Public Information Statement 24-44
National Weather Service Headquarters Silver Spring MD
120 PM EDT Fri June 14 2024

TO:   Subscribers:
   -NOAA Weather Wire Service
   -Emergency Managers Weather Information Network
   -NOAAPort
   Other NWS Partners and Employees

FROM:   Mike Hopkins, NOAA
   Director, Surface and Upper Air Division
   Office of Observations

SUBJECT:   Suspension of Radiosonde Observations at Tallahassee,
Florida,
   Effective July 1, 2024

Effective July 1, 2024, and until further notice, the National
Weather
Service (NWS) is indefinitely suspending radiosonde observations at
Tallahassee, Florida, due to a global supply chain disruption of
Helium,
and the prohibitive cost of the Helium gas contracts.  The
Tallahassee
station has NWS Upper Air identifier KTAE and World
Meteorological
Organization (WMO) Upper Air site number, 72214. The NWS
launches
radiosondes from 100 Upper Air sites throughout the United States and
the
Caribbean, using Helium at 12 of these sites.  Hydrogen is the
preferred
gas because it is cost-effective and a more reliable gas option.  The
agency plans to convert many sites to Hydrogen as soon as practical
and as
funding becomes available.  However, safety concerns prevent Hydrogen
from
being used as an option at the current Tallahassee Upper Air
facility.

In the near term, the affected site will benefit from data collected
by
radiosonde observations from neighboring Upper Air sites, polar and
geostationary satellite soundings, and from instruments on aircraft
flying
into nearby airports.  National Oceanic and Atmospheric
Administration and
United States Air Force aircraft also provide special soundings
during
tropical storms.

◇ ◇ ◇

According to the public information statement on radiosonde observations at Tallahassee, at how many of its 100 Upper Air sites does the National Weather Service use Helium?

# [Data]
◇ ◇ ◇

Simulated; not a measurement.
{"formula": "LiNbO3", "space_group": "R3c", "property": "the elastic constants, and the bulk, shear and Young's moduli", "method": {"name": "small strains, starting from the crystal as relaxed in vdW-DF2", "program": "VASP 6.6.1", "run_in": "vdW-DF2", "as_run": ["VASP strained the relaxed crystal, in vdW-DF2."], "in_general": "The cell is strained slightly along each independent direction, its atoms are relaxed, and the elastic constants are read from the stresses, in the ground state's own method and magnetic order. The moduli are Hill's means for a dense polycrystal at 0 K. They say how a perfect crystal gives at first, and nothing of when it yields or breaks. Our DFT code, VASP or ABINIT gives the forces and stresses, and our own scripts fit the constants to them. Outside our DFT code they also relax the atoms, and they correct VASP's stress for its cutoff."}, "notes": ["VASP strained the relaxed crystal, in vdW-DF2."], "values": {"bulk_modulus_in_GPa": 105, "shear_modulus_in_GPa": 58, "Young's_modulus_in_GPa": 148}, "structure": {"cell": {"a": 5.236, "c": 14.222}, "sites": [["Li", "6a", 0, 0, 0], ["Nb", "6a", 0, 0, 0.2223], ["O", "18b", 0.0419, 0.3408, 0.2858]], "relaxed_in": "vdW-DF2", "starting_structure": "a measured one from the Crystallography Open Database"}, "notes_on_the_results": {"notes": ["Elastic constants in GPa (atoms relaxed under strains of about 1%, x along a and y in the plane of a and b): C₁₁ = 186, C₁₂ = 62.2, C₁₃ = 60.6, C₃₃ = 210, C₄₄ = 51.4, C₁₄ = 10.2.", "A polycrystal, by Hill's mean: bulk modulus 105 GPa, shear modulus 58.3 GPa, Young's modulus 148 GPa, Poisson's ratio 0.27."]}, "run_times": {"this_calculation": ["The learned potential PET-OMat, finite-difference Hessian to precondition DFT's relaxation, 5 runs (10 atoms): 9 to 20 s each on 4 vCPUs, summing to 63 s.", "VASP, vdW-DF2 relaxation in a fixed cell for the elastic constants, 5 runs (10 atoms, 196 k-points): from 90 s (2 steps) to 5.0 min (4 steps) on 16 vCPUs, summing to 16 min.", "Together these used 4.4 vCPU-hours."]}}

◇ ◇ ◇

# [Answer below]
12 of these sites